Hisao Takeda of Yamano & Associates, a marketing consultancy that represents the Florida Department of Citrus in Japan, said that warmer weather in Japan during May and June was also helping to drive demand for citrus fruits.

“The wholesale price of lemons is 12 per cent up on the three-year average while grapefruit prices are 6 per cent higher,” he said. “Some of the grapefruit price increase can also be attributed to predictions of reduced shipments from South Africa this year.”

While grapefruit is the big focus for South African citrus exports to Japan, there are also smaller programmes for oranges and clementines, although Teshima noted that Goldspan will be treading cautiously with these products.

“Oranges `from South Africa` are just about to start, but the fruit sizes are smaller and we have to be aware that the market here wants larger sizes, so we’ll be progressing carefully with this because we need to make sure supply matches up with demand,” he said. “Clementines can also be imported but this is risky due the cold treatment protocol.'

The Japanese market is coming to the end of a generally difficult season for California navel orange imports, according to Teshima. “Orange demand could be described as stable but inventory levels are quite high as there’s been an excessive incoming volume,” he noted.

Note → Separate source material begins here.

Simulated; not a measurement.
{"formula": "RbOs2O6", "space_group": "Fd-3m", "property": "relaxed structure and ground state", "method": {"name": "r²SCAN", "program": "VASP 6.6.1", "in_general": "The crystal is relaxed with density functional theory in VASP, a plane-wave PAW code, using r²SCAN, a meta-GGA functional, with spin. DFT starts from a learned potential's guess (PET-MAD or PET-OMat) where that lies near the starting structure, and from the starting structure too where the guess goes far. A few collinear magnetic orders are tried wherever a moment survives, and the relaxation keeps the starting symmetry unless such an order lowers it. All this is at 0 K, for perfectly ordered crystals, without zero-point energy, spin–orbit coupling, a Hubbard U or long-range dispersion forces. VASP gives the energies, forces and stresses, and our own optimiser moves the atoms and the cell, with the stress corrected for the finite cutoff.", "caveats": ["The ground state's runs didn't search the filling of the open d or f shell, so a state of lower energy, perhaps with a gap, may have been missed."]}, "caution": "Some of these results are doubtful; see the notes after them.", "values": {"volume_Å3_per_atom": 14.4, "density_g_per_cm3": 7.2, "formation_energy_eV_per_atom": -1.347, "cohesive_energy_eV_per_atom": 5.09, "band_gap_eV": 0.0, "magnetic_order": "antiferromagnetic", "net_spin_moment_μB_per_formula_unit": 0.0, "largest_atomic_spin_moment_μB": 0.7}, "structure": {"origin_choice": 2, "cell": {"a": 10.12}, "sites": [["Rb", "8a", 0.125, 0.125, 0.125], ["Os", "16d", 0.5, 0.5, 0.5], ["O", "48f", 0.4338, 0.125, 0.125]], "relaxed_in": "r²SCAN", "starting_structure": "a measured one from the Crystallography Open Database", "before_relaxation": {"space_group": "Fd-3m", "origin_choice": 2, "cell": {"a": 10.114}, "sites": [["Rb", "8a", 0.125, 0.125, 0.125], ["Os", "16d", 0.5, 0.5, 0.5], ["O", "48f", 0.4332, 0.125, 0.125]]}}, "measured": ["Measured at 300 K: a = 10.114 Å (Galati et al., Journal of Materials Chemistry, 2006; COD 7202515). The relaxed volume is 0.2% larger. In the measured cell, the relaxed fractional coordinates put every atom within 0.01 Å of its measured place."], "notes_on_the_results": {"notes": ["Relaxed RbOs₂O₆: space group Fd-3m, 18 atoms in the primitive cell, 14.40 Å³ per atom, 7.20 g/cm³", "Neighbours: Rb has 18 O (6 at 3.13 and 12 at 3.63 Å). Os has 6 O at 1.91 Å [OsO₆ octahedron]. O has 2 Os at 1.91 Å (139° apart) and 3 Rb (1 at 3.13 and 2 at 3.63 Å). The shortest Os–Os distance is 3.58 Å.", "Formation energy: −1.347 eV per atom, from bcc Rb (space group Im-3m), hcp Os (space group P6_3/mmc) and O₂ molecules.", "Magnetism: antiferromagnetic, with no net moment. Spins are opposed in 2/3 of the Os–Os pairs at 3.58 Å. The spins form (210) layers 1.1 Å apart, two up and two down. The moments within atomic spheres, whose radii are about 0.4 of each atom's shortest bond and so grow with it, are Os ±0.70; O ±0.06 and 0.00 μB.", "This is the lowest state found from seven collinear starts. On the structure relaxed from parallel spins, rougher runs with fewer k-points give the states these energies in meV per Os, by the share of Os–Os pairs that are opposed: 2/3 at 3.58 Å and 2/3 at 6.20 Å, −43; this order (2/3 at 3.58 Å and 1/3 at 6.20 Å), −41; half at 3.58 Å and half at 6.20 Å (0.9 μB on Os), −21; 1/3 at 3.58 Å and 2/3 at 6.20 Å, −19.6; no moments, 0. With each relaxed and with the full k-points, this state lies 84 meV per Os below the state without moments. The order that is lowest in the list has no final run to set against this one, so the pattern of the opposed spins is in doubt. The list leaves out further states, from +66 up.", "This order shifts atoms by up to 0.08 Å, which is averaged out in the structure above.", "Band gap (r²SCAN): none, as the valence and conduction bands overlap, by at least 0.16 eV. The density of states at the Fermi level, averaged over about 0.1 eV, is 0.27 per eV per atom."], "on_the_method": {"caveats": ["The order that is lowest in the list has no final run to set against this one, so the pattern of the opposed spins is in doubt."]}}, "run_times": {"this_calculation": ["VASP, r²SCAN single point, 8 runs: from 2.2 min (18 atoms, 4×4×4 k-mesh, light settings) to 11 min (36 atoms, 32 k-points, light settings) on 4 vCPUs (AMD EPYC), summing to 55 min.", "VASP, r²SCAN single point, 5 runs (36 atoms, spin-polarised): from 7.2 min (32 k-points, light settings) to 16 min (96 k-points) on 16 vCPUs (AMD EPYC), summing to 57 min.", "The learned potential PET-OMat, finite-difference Hessian to precondition DFT's relaxation, 6 runs: from 7 s to 10 s (both of those: 18 atoms) on 4 vCPUs, summing to 51 s.", "VASP, r²SCAN relaxation, 6 runs (spin-polarised): from 5.0 min (18 atoms, 5×5×5 k-mesh, 2 steps) to 50 min (18 atoms, 5×5×5 k-mesh, 5 steps) on 16 vCPUs, summing to 1.9 h.", "VASP, r²SCAN single point with band energies (36 atoms, 96 k-points, bands at 130 k-points, spin-polarised): 1.8 h on 16 vCPUs (AMD EPYC).", "Together these used 78 vCPU-hours."]}}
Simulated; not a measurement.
{"formula": "YZrIr", "space_group": "Pnma", "property": "relaxed structure and formation energy", "method": {"name": "r²SCAN", "program": "dft", "known_error": "On alloys and other crystals with few anions or none in our tests, it missed measured formation enthalpies by 0.05 eV per atom and volumes by 1.5% on average. Its competing phases and elements may have used any of our builds. Put on one zero, their energies agreed within 0.13 meV per atom in nine of ten, but about one magnetic run in fifty ended in another state."}, "notes": ["A learned potential took the relaxation's first steps, and DFT finished it. No distortion of lower symmetry was looked for, except any that an order of spins or orbitals brings, so the crystal may be unstable against one.", "The values with spin–orbit coupling rest on a further run, with no atom moved. All the others leave it out.", "The hull is built from a list of measured and predicted phases of these elements, in the same method. Most of those were relaxed by a learned potential and then loosely by DFT, which in a few left the potential's cell as it was.", "In our tests the cohesive energies of 22 transition metals missed by 0.4 eV per atom on average, and a compound carries its elements' errors in proportion.", "The states at the Fermi level are averaged over about 0.1 eV.", "The formation energy is relative to hcp Y (ferromagnetic in r²SCAN, unlike the real metal; the moments lower that metal by about 40 meV per Y atom), ω-Zr (lower in r²SCAN than its usual form) and fcc Ir."], "structure": {"cell": {"a": 7.062, "b": 4.589, "c": 8.288}, "sites": [["Y", "4c", 0.0133, 0.25, 0.1772], ["Zr", "4c", 0.1422, 0.25, 0.5769], ["Ir", "4c", 0.2706, 0.25, 0.9114]], "relaxed_in": "r²SCAN", "before_relaxation": {"source": "a guess, made by putting other elements into another crystal's structure, and relaxing or resizing it with learned potentials", "space_group": "Pnma", "cell": {"a": 7.108, "b": 4.617, "c": 8.196}, "sites": [["Y", "4c", 0.0155, 0.25, 0.176], ["Zr", "4c", 0.1437, 0.25, 0.5803], ["Ir", "4c", 0.2722, 0.25, 0.9102]]}}, "values": {"formation_energy_eV_per_atom": -0.829, "energy_above_hull_meV_per_atom": 0, "cohesive_energy_eV_per_atom": 6.47, "band_gap_eV": 0.0, "states_at_fermi_level_per_eV_per_atom": 0.85, "unenhanced_sommerfeld_coefficient_mJ_per_K2_per_mol_of_atoms": 1.99, "density_g_per_cm3": 9.21, "volume_Å3_per_atom": 22.38, "magnetic_order": "none", "formation_energy_with_spin_orbit_eV_per_atom": -0.83, "band_gap_with_spin_orbit_eV": 0.0, "states_at_fermi_level_with_spin_orbit_per_eV_per_atom": 0.83, "dimensions_of_bonding": 3, "is_polar": false, "nearest_neighbours_Å": {"Zr–Ir": 2.63, "Y–Ir": 2.85}, "neighbours": {"Y": "5 Ir (1 at 2.85, 2 at 3.13 and 2 at 3.37 Å) and 6 Zr at 3.26 to 3.45 Å", "Zr": "4 Ir (1 at 2.63, 2 at 2.74 and 1 at 2.92 Å), 6 Y at 3.26 to 3.45 Å and 2 Zr at 3.31 Å", "Ir": "4 Zr (1 at 2.63, 2 at 2.74 and 1 at 2.92 Å) and 5 Y (1 at 2.85, 2 at 3.13 and 2 at 3.37 Å)"}, "shortest_distances_of_other_pairs_Å": {"Y–Y": 3.73}, "lowest_mixture_of_other_formulas": [{"formula": "YZr3Ir2", "space_group": "Pmc2_1", "share_of_atoms": 0.667, "formation_energy_eV_per_atom": -0.778, "structure_is_from": "Alexandria"}, {"formula": "Y7Ir3", "space_group": "Pnma", "share_of_atoms": 0.185, "formation_energy_eV_per_atom": -0.713, "structure_is_by_analogy": true}, {"formula": "Y5Ir3", "space_group": "P4/ncc", "share_of_atoms": 0.148, "formation_energy_eV_per_atom": -0.832, "structure_is_from": "the Materials Project"}], "energy_above_that_mixture_meV_per_atom": -55}, "notes_on_the_results": {"notes": ["Learned potentials relaxed some other structures of this formula and put them higher, and DFT didn't calculate them. The nearest is in space group P-62m, and is estimated to lie about 60 meV per atom higher.", "The relaxed crystal is itself among the listed phases, one built by analogy with a form of YIrSi.", "No lower state came from starting with parallel or opposed spins."]}, "run_times": {"relaxation_and_ground_state": ["The learned potential PET-MAD, first guess at the structure, which DFT may not use (12 atoms): 15 s on 4 vCPUs (AMD EPYC).", "r²SCAN single point, 14 runs (12 atoms): from 17 s (144 k-points, light settings) to 49 s (144 k-points, spin-polarised, light settings) on 4 vCPUs (AMD EPYC), summing to 7.4 min.", "r²SCAN single point, 5 runs (spin-polarised, light settings): from 10 s (12 atoms, 144 k-points) to 30 s (24 atoms, 72 k-points) on 16 vCPUs (AMD EPYC), summing to 89 s.", "r²SCAN relaxation (12 atoms, 144 k-points, 6 steps): 17 s on 16 vCPUs (AMD EPYC).", "r²SCAN single point with band energies (12 atoms, 168 k-points, bands at 170 k-points): 15 s on 16 vCPUs (AMD EPYC).", "r²SCAN single point with density of states (12 atoms, 72 k-points, 576-point k-mesh for the density of states): 11 s on 16 vCPUs (AMD EPYC).", "r²SCAN+SOC single point with density of states (12 atoms, 72 k-points, 576-point k-mesh for the density of states): 39 s on 16 vCPUs (AMD EPYC).", "Together these used 76 vCPU-minutes."]}}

As of the end of May, there were around 1m cartons of oranges in storage in Japan, and up to 40-50 per cent of these were made up of US Tangelos.

Supplies of US mandarins to Japan were crimped by the February freeze in California, and Japanese importers appear to have brought in Tangelos as a type of substitute for W Murcott mandarins this year, but the fruit did not receive the desired reception from consumers, according to some market sources.